American ski fans have gotten spoiled this season with some outstanding results. Even allowing for the fact that we probably all know that classic sprints aren’t really one of the stronger events for the US, today’s results might have seemed a bit underwhelming.
This sort of situation is what I consider the ideal use of data in skiing. Not some big fancy analysis, just a simple gut check with a quick graph. The metaphor I like to use is that race result data’s best role in the sport (at the moment) is as a sort of “guardrail for the brain”. Our minds are amazingly talented at taking small bits of information and spinning pretty elaborate stories to explain them. Some simple looks at the data may not provide us with some groundbreaking insight, but it can often prevent us from driving wildly off the road.

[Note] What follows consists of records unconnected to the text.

Simulation summary

When monoclinic CuCdAlTe3 (010) (space group #8) is calculated with r²SCAN+rVV10, the EA (semi-local DFT) is 3.81 eV and the semilocal ionisation potential IP = E_vac − EV is 4.79 eV.
When rhombohedral Na2HfCl6 (0001) (space group #148) is calculated with r²SCAN+rVV10, the EA (semi-local DFT) is 3.67 eV and the semilocal ionisation potential IP = E_vac − EV is 8.23 eV.
When tetragonal Ga2SnTe (110) (space group #122) is calculated with r²SCAN+rVV10, the EA (semi-local DFT) is 4.22 eV and the semilocal ionisation potential IP = E_vac − EV is 4.60 eV.
When trigonal Ge3SeS2 (11-22) (space group #156) is calculated with r²SCAN+rVV10 (remark: a learned potential puts a cut that couldn't be used 0.10 J/m² lower), the EA (semi-local DFT) is 4.18 eV and the semilocal ionisation potential IP = E_vac − EV is 4.67 eV.
When monoclinic Ag2HgI2 (100) (space group #12) is calculated with r²SCAN+rVV10 (remark: about 0.3 eV more on a face of like energy), the EA (semi-local DFT) is 4.32 eV and the semilocal ionisation potential IP = E_vac − EV is 5.44 eV.
We ran r²SCAN+rVV10 on hexagonal Ga4GeC4 (0001) (space group #186) and found that its EA (semi-local DFT) is 2.36 eV and its semilocal ionisation potential IP = E_vac − EV is 3.32 eV.
When 3R-AgInO2 (01-12) is calculated with r²SCAN+rVV10, the EA (semi-local DFT) is 4.89 eV and the semilocal ionisation potential IP = E_vac − EV is 5.65 eV.
When zircon-type ScAsO4 (100) (space group #141) is calculated with r²SCAN+rVV10, the EA (semi-local DFT) is 3.68 eV and the semilocal ionisation potential IP = E_vac − EV is 8.39 eV.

So here’s the history of major international classic sprint performances for the US and Canadian skiers:
In line with my previous discussion, I’m not claiming this gives us any big insight. But! I can glance at these graphs and quickly calibrate how I feel about how the US & Canada did today, in a broad sense:
- The US women had a notably off day, maybe not terrible but not great
- The US men did ok, maybe about as well as we might expect
- The Canadian men had a pretty good day (coming from a pretty low baseline)
- The Canadian women had a maybe ok or only slightly disappointing day, again from a pretty low baseline
My one caveat is that this is obviously at a “program level” assessment of the day, rather than at the level of the individual athletes, where their particular histories would potentially lead you to different conclusions about whether their individual results were good or bad today.